With his incredible unpopularity from a range of people—survivors to feminists to people who believe in peaceful protest—the main excuse from the right-wing party behind Kavanagh’s seemingly inevitable confirmation stems primarily from his strong standing as a conservative. According to an article from the Washington Post, titled, “Issues for Brett Kavanaugh: the president who chose him and the Supreme Court he would change,” “The politics of the Trump age only add to the battle over a judge whose lifetime appointment could seal a consistently right leaning majority that the conservative legal movement has long labored to establish.”

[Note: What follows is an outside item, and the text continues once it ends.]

["O", 0.804, 0.0944, 0.809], ["O", 0.7303, 0.843, 0.8487], ["O", 0.3263, 0.4842, 0.92], ["Ta", 0.1366, 0.3272, 0.9207], ["O", 0.1878, 0.3959, 0.7819], ["Er", 0.0027, 0.7946, 0.6652], ["O", 0.6991, 0.2096, 0.9116], ["Ta", 0.6431, 0.8138, 0.8857], ["O", 0.3609, 0.3801, 0.6827], ["O", 0.9609, 0.3104, 0.7044], ["O", 0.5771, 0.6918, 0.7771], ["Ta", 0.8981, 0.5516, 0.7783], ["O", 0.1415, 0.3267, 0.9598], ["O", 0.8407, 0.2177, 0.9628], ["O", 0.5006, 0.3563, 0.9046], ["O", 0.9821, 0.0084, 0.6338], ["O", 0.6858, 0.4026, 0.7675], ["O", 0.6513, 0.9926, 0.8716], ["Ta", 0.8581, 0.1233, 0.7186], ["O", 0.6842, 0.8373, 0.6339], ["O", 0.555, 0.3388, 0.7193], ["Ta", 0.6015, 0.3919, 0.8058], ["O", 0.8058, 0.9345, 0.9082], ["O", 0.1865, 0.5138, 0.6794], ["O", 0.0968, 0.1417, 0.9143], ["O", 0.4879, 0.9654, 0.9615], ["O", 0.9808, 0.4609, 0.6373], ["Ta", 0.9919, 0.2615, 0.7903], ["Ta", 0.013, 0.6656, 0.9341], ["O", 0.1775, 0.6902, 0.9186], ["O", 0.6845, 0.6851, 0.9149], ["O", 0.9008, 0.4855, 0.7393], ["O", 0.5503, 0.3922, 0.8471], ["O", 0.4922, 0.1173, 0.6797], ["O", 0.937, 0.1271, 0.8677], ["O", 0.4985, 0.8117, 0.9103], ["Ta", 0.6561, 0.1669, 0.6585], ["O", 0.5181, 0.5014, 0.9592], ["Er", 0.3733, 0.4648, 0.846], ["O", 0.3482, 0.6511, 0.6332], ["Ta", 0.8828, 0.9824, 0.8256], ["O", 0.5103, 0.6146, 0.8776], ["O", 0.6711, 0.2982, 0.6323], ["Ta", 0.7469, 0.773, 0.7573], ["O", 0.1946, 0.3423, 0.8767], ["O", 0.9581, 0.1821, 0.7547], ["O", 0.4012, 0.891, 0.8107], ["O", 0.1858, 0.8551, 0.634], ["Ta", 0.725, 0.3407, 0.727], ["Ta", 0.5193, 0.4808, 0.7057], ["O", 0.7225, 0.0561, 0.6835], ["O", 0.8266, 0.6748, 0.6325], ["Ta", 0.3282, 0.0246, 0.6552], ["O", 0.7787, 0.259, 0.8527], ["O", 0.6631, 0.6426, 0.7281], ["O", 0.8573, 0.6882, 0.9598], ["O", 0.2948, 0.2248, 0.8463], ["O", 0.6726, 0.5307, 0.6787], ["O", 0.9838, 0.5151, 0.9618], ["O", 0.0274, 0.9712, 0.8479], ["O", 0.9293, 0.3891, 0.7919], ["O", 0.192, 0.9712, 0.682], ["O", 0.7124, 0.8401, 0.964], ["Ta", 0.4383, 0.2295, 0.8715], ["Ta", 0.8429, 0.9962, 0.6585], ["O", 0.9672, 0.3192, 0.9104], ["O", 0.5483, 0.2098, 0.8068], ["O", 0.8, 0.1306, 0.6345], ["O", 0.318, 0.5988, 0.8206], ["O", 0.1583, 0.8391, 0.9609], ["Ta", 0.5083, 0.515, 0.9206], ["O", 0.8726, 0.6971, 0.764], ["O", 0.3352, 0.678, 0.7653], ["O", 0.5118, 0.6379, 0.6794]]}, "structure_after_r2scan": {"lattice_angstrom": [[9.567, 5.524, 0.0], [-9.567, 5.524, 0.0], [0.0, 0.0, 47.187]], "sites_fractional": [["Ga", 0.9983, 0.4934, 0.5979], ["Ga", 0.1698, 0.833, 0.5945], ["Ga", 0.0004, 0.0006, 0.5947], ["Ga", 0.1706, 0.334, 0.5947], ["Ga", 0.3357, 0.6645, 0.5954], ["Ga", 0.3339, 0.1669, 0.5939], ["Ga", 0.4998, 0.5006, 0.5924], ["Ga", 0.6674, 0.8334, 0.5946], ["Ga", 0.5011, 0.9995, 0.5948], ["Ga", 0.6677, 0.33, 0.5945], ["Ga", 0.834, 0.666, 0.5938], ["Ga", 0.8309, 0.1625, 0.5951], ["N", 0.1647, 0.6619, 0.5829], ["N", 0.3351, 0.9998, 0.5807], ["N", 0.167, 0.1659, 0.5812], ["N", 0.3336, 0.4995, 0.5797], ["N", 0.5006, 0.833, 0.5816], ["N", 0.5021, 0.333, 0.5813], ["N", 0.6686, 0.6681, 0.5803], ["N", 0.8337, 0.9989, 0.5808], ["N", 0.6672, 0.1639, 0.5804], ["N", 0.8356, 0.4982, 0.5821], ["N", 0.0027, 0.8342, 0.5815], ["N", 0.9996, 0.3299, 0.5825], ["Ga", 0.166, 0.6653, 0.5406], ["Ga", 0.3338, 0.9999, 0.5396], ["Ga", 0.1665, 0.1668, 0.5397], ["Ga", 0.333, 0.5001, 0.5392], ["Ga", 0.5001, 0.8333, 0.54], ["Ga", 0.5005, 0.3332, 0.5396], ["Ga", 0.6672, 0.6675, 0.5393], ["Ga", 0.8333, 0.0, 0.5397], ["Ga", 0.6667, 0.1659, 0.5395], ["Ga", 0.8342, 0.4997, 0.5402], ["Ga", 0.0006, 0.8339, 0.5399], ["Ga", 0.9998, 0.333, 0.5404], ["N", 0.0, 0.5, 0.526], ["N", 0.1667, 0.8333, 0.526], ["N", 0.0, 0.0, 0.526], ["N", 0.1667, 0.3333, 0.526], ["N", 0.3333, 0.6667, 0.526], ["N", 0.3333, 0.1667, 0.526], ["N", 0.5, 0.5, 0.526], ["N", 0.6667, 0.8333, 0.526], ["N", 0.5, 0.0, 0.526], ["N", 0.6667, 0.3333, 0.526], ["N", 0.8333, 0.6667, 0.526], ["N", 0.8333, 0.1667, 0.526], ["Ga",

One woman who was in favor of Kavanaugh’s confirmation, Lori A. Ringhand, a University of Georgia law professor with an expertise in Supreme Court confirmation hearings stated, “This is an appointment that almost certainly will change the ideological makeup of the court in a meaningful way.” Lisa S. Blatt, a Washington lawyer who considers herself a close friend of Kavanagh, argued “I don’t see him as remotely controversial. He’s such an obvious, conventional choice for a conservative. If Jeb Bush were president, he would have picked [Kavanaugh] before Neil Gorsuch.” Although the excuse revolves around the fact that conservatives believe their side is best suited for following the rules of the constitution, it is clear that the right-wing party is primarily interested in submitting their own members into high levels of power, regardless of if they are credibly accused of sexual assault.
Although Kavanaugh ended up winning the majority of the votes, Bakewell has no regrets peacefully protesting against the final decision. Afterwards, she wrote a letter to Senators Jeff Merkley and Ron Wyden, describing her experiences in the Senate and her thankfulness to the way the police force treated her and the protesters so civilly. She also addressed her concerns about how their current administration may take away the Public’s First amendment rights for peaceful protest and thanking them “for standing firm against this nomination.”